FYI: Most of the delegates to the Constitutional Convention were elected to represent their states. The were white, they were men, but they were not uniformly wealthy. [Did you sleep through history?]

You are correct: Most Americans did not "sign off" on the Constitution. They elected representatives to do that for them. That's how republics work. Most British subjects didn't sign off on the Magna Carta, either.

Contrary to your opinion, the Constitution didn't fail us in the 2016 election. It worked exactly as it was supposed to work.

Hillary Clinton took the popular vote because of run-ups in two states: California and New York. Donald Trump won the popular vote in the remaining 48 by an even larger margin. The Electoral College exists to prevent a few populous states from completely controlling the Presidency..

If states had proportional allocation of electors instead of the current "winner takes all," Hillary Clinton would have won without any (or at least not too much) controversy. [Yes, I did run the numbers myself.]

So your beef isn't with the Constitution, which is working just fine, thank you. Your problem is with the states.

The process for amending the Constitution requires that a supermajority of states must agree to call another convention or a supermajority of both the House and Senate must approve a new amendment. Then three-fourths of the states must ratify the new amendment. In other words, three quarters of the states have to agree on something.

You want to change the Constitution? Fine; you definitely have your work cut out for you. With the current roster of states, it takes just 13 to kill an amendment.

The United States is not, and never has been, a democracy. In fact, it wasn't until the 20th Century that U.S. senators were elected by popular vote. Those who drafted, presented, and ratified the Constitution were justifiably wary of the whims of the masses.

The place to begin a change in the Constitution doesn't begin in Washington: It begins in the states. You have to work to get representatives and senators favorable to your cause at the state and federal level.

You also have to confront the fact that the change you want may not be desired by enough of your fellow citizens to even be presented to legislators.

You talked about your gun-toting right-wing guy. I can't begin to count the number of people who think the Second Amendment needs to be "fixed" or repealed. The late Justice John Paul Stevens said it would be "simple." But 44 of the 50 states have Second Amendment analogs in their own state constitutions and I can point out at least 16 states right now that would refuse to consider changing the Second Amendment. That's how many states have adopted Second Amendment Sanctuary laws. That's the work of democratically elected legislators at the state level.

So what's your cause? How is it going to fare in flyover country? More than 57% of the voting age (18+) population lives there. Remember that the powers of governance in the U.S. are vested in the people and the people are ultimately the ones that will determine what powers a government will have.

[What needs to be done]
Answer these from the passage on the Constitution.
(a) According to the passage, in which two states did run-ups give Hillary Clinton the popular vote?
(b) What fraction of the states must ratify a new amendment?
(c) How many of the 50 states are said to have Second Amendment analogs in their own constitutions?

[Data extract]
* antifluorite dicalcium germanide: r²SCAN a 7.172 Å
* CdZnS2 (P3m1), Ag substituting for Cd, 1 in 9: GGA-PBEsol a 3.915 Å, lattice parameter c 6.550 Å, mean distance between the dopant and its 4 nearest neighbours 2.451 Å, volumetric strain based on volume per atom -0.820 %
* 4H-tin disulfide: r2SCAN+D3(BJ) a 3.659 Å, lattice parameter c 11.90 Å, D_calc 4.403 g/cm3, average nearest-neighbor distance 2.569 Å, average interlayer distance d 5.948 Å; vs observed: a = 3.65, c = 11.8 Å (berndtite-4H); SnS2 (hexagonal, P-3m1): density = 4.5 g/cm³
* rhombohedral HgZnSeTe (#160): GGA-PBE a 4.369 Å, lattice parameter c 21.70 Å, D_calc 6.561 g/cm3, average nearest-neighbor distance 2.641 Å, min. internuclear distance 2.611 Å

[Response area]
(a) California and New York.
(b) Three-fourths.
(c) 44.